As river valleys can be important corridors for wild bees (see e.g., Braun-Reichert et al., 2021), we hypothesized that the river dike in Freising would be the main bee hotspot of the city. Contrary to our expectations, meadow orchards and not the river dikes had the highest species richness. This might be partly explained by the fact that the studied river dike sections were relatively uniform overall while there was more structural diversity within the different meadow orchard (and wasteland) sites we studied. Furthermore, since we were unable to locate nesting sites of most species, we do not know if the observed foraging habitats are also suitable for nesting. In fact, many studies highlight the importance of the availability of non-floral resources (Potts et al., 2005; Appenfeller et al., 2020; Requier and Leonhardt, 2020). Providing bare soil for ground nesting bee species is a relatively easy measure in in urban environments that can have a large impact (Noël et al., 2021).

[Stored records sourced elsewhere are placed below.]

Calculated properties

| Crystal | Space group | Method | Result | experiment |
|---|---|---|---|---|
| BiRbS4Si | P2_1/c, #14 | r²SCAN+rVV10 | atomic volume 26 Å³ per atom | volume 26.63 Å³/atom (153 K, diffraction) |
| Al8La3Sr | R3m, #160 | r2SCAN meta-GGA | abs. cross section per particle volume (small sphere in water, 400–700 nm) 14 μm²/μm³; abs. cross section per particle volume (small sphere in water, 700–1350 nm) 4.1 μm²/μm³ | - |
| InCl | Cmcm | r²SCAN+rVV10 | average net Bader charge per In atom 0.75 e; average net Bader charge per Cl atom -0.75 e | - |
| Bi2InY | P4/mmm, #123 | r²SCAN+rVV10 | second-order elastic constant C11 76.5 GPa; second-order elastic constant C12 38.3 GPa; second-order elastic constant C13 31.3 GPa; second-order elastic constant C33 112 GPa; second-order elastic constant C44 11.4 GPa; second-order elastic constant C66 43.9 GPa | - |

4.4 Management of hotspots
We recorded the highest bee diversity on two patches of extensively managed meadow orchards, on the river dike area with the latest date of mowing (September), and on wastelands in early succession stages. Those were also the sites with the highest flowering plant species diversity. Our findings support extensive management of green spaces with grazing animals or late summer/autumn mowing (1–2 times per year), always leaving some stripes or patches unmown. Besides protecting natural areas and fostering flower- und structure-rich parks and gardens, the importance of wasteland in early succession stages should not be overlooked. These habitats tend to be short-lived in cities but will reappear whenever new demolition or construction sites appear.
4.5 Promoting connectivity—and at which scale?
Overall, the bee community composition in the hotspots was relatively similar. Bee species richness on a site is not related to the distance from the river dikes, and the city center does not seem to be a barrier. This might partly be explained by the relatively small size of Freising and of its highly urbanized areas. The particular topography of the city might also play a role, as bees might be more easily displaced by wind from elevated hill sites. Body size of female bees was overall very similar in the different habitats. A slightly larger size found on the river dikes is an effect of the higher number of bumblebee species on the dikes. The lack in size patterns is in contrast to other studies (e.g., Greenleaf et al., 2007) suggesting higher dispersal potential for larger-sized bees.
Our stepping-stone flower patches were very successful, similar to the results of Hofmann and Renner (2020), who found that flower strips in Munich already supported a quarter of Munich's bee species in the first year with oligolectic species not being underrepresented compared to the city's overall species pool. This suggests that some oligolectic bee species are relatively well established in cities, where they find their specific host plants in gardens (e.g., Campanula spp. as ornamental plants) or on wasteland and roadsides (e.g., Echium vulgare or Reseda lutea). In a way, this might be misleading since they do not rely on additional stepping-stones. Maybe more attention should be given to those species with more specific needs who will take some time to colonize the new patches (e.g., Osmia brevicornis or Dasypoda hirtipes).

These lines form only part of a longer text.